Task requirements:
According to the article on overcoming the need-experience-to-get-experience loop, which aspect of the health industry-related internships did the writer like best?

How to overcome the need-experience-to-get-experience loop

As many students are graduating from college and looking for jobs, they are more than likely in the situation of not having enough experience. But how do you get experience if no one gives you a chance?

I was in the same boat last year when I graduated from college. I knew I wanted to get into a recruiting position but wasn’t sure how to show experience that would apply to the role. There aren’t many internships available in this field, so I had to get creative. I learned a few things along the way that may help you when looking for your first job.

Seek out an internship to make sure you picked the right career path.

Going straight into the job market after school isn’t for everybody. Especially if you’re unsure of what career you want to pursue. I did several health industry-related internships but realized the aspect I liked best was working with people, which led me to recruiting. Internships can help you fully grasp what it’s like to actually do a certain job and shed light on whether a career is a good fit for you. If not, you don’t end up in a full-time position that isn’t right for you.

Research your career choice before jumping into it.

Much like doing an internship can help you decide on a career path, so can research. I found that reaching out to people on LinkedIn currently in the type of role I was looking for was very effective. I asked them about their role, what they liked about being a recruiter and what skills are most important. And I made sure to play up those skills during my interview. Most people are willing to talk about their career choice and are happy to help a new grad, so don’t be timid about it. It’s also important to make these connections early in your career to increase your network. Many times, networking is how people land a job.

Records:
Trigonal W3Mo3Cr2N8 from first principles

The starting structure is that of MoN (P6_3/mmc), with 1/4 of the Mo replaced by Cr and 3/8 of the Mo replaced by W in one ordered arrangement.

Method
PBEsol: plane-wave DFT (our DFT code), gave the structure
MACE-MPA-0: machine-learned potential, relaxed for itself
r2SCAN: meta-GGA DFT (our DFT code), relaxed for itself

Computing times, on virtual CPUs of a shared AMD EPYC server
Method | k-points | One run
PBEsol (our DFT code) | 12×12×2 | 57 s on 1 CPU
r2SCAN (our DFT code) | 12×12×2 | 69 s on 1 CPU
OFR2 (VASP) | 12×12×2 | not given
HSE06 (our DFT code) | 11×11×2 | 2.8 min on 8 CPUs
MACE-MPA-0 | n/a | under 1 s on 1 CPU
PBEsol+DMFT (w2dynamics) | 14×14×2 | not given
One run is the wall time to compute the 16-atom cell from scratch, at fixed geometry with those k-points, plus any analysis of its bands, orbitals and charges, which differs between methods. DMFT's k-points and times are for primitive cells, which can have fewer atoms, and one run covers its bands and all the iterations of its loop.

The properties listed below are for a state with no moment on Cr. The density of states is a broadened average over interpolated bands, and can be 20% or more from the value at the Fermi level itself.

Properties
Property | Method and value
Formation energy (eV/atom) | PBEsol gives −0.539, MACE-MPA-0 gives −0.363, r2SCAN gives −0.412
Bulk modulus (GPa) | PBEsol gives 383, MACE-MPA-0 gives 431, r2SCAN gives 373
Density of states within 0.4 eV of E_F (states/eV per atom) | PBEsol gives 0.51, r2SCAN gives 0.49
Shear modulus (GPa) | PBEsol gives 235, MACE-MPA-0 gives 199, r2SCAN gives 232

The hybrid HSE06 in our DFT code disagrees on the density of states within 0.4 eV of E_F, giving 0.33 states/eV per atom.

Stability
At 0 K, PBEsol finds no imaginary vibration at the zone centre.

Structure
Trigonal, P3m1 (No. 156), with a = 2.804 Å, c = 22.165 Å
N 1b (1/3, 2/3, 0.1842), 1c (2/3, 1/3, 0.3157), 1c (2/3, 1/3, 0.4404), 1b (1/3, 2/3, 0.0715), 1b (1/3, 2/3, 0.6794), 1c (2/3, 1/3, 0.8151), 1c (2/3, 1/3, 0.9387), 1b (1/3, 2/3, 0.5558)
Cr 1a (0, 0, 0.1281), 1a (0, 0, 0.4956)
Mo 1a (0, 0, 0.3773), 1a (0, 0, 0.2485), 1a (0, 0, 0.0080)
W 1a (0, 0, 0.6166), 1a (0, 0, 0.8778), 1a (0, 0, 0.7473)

Answer to the problem:
Working with people.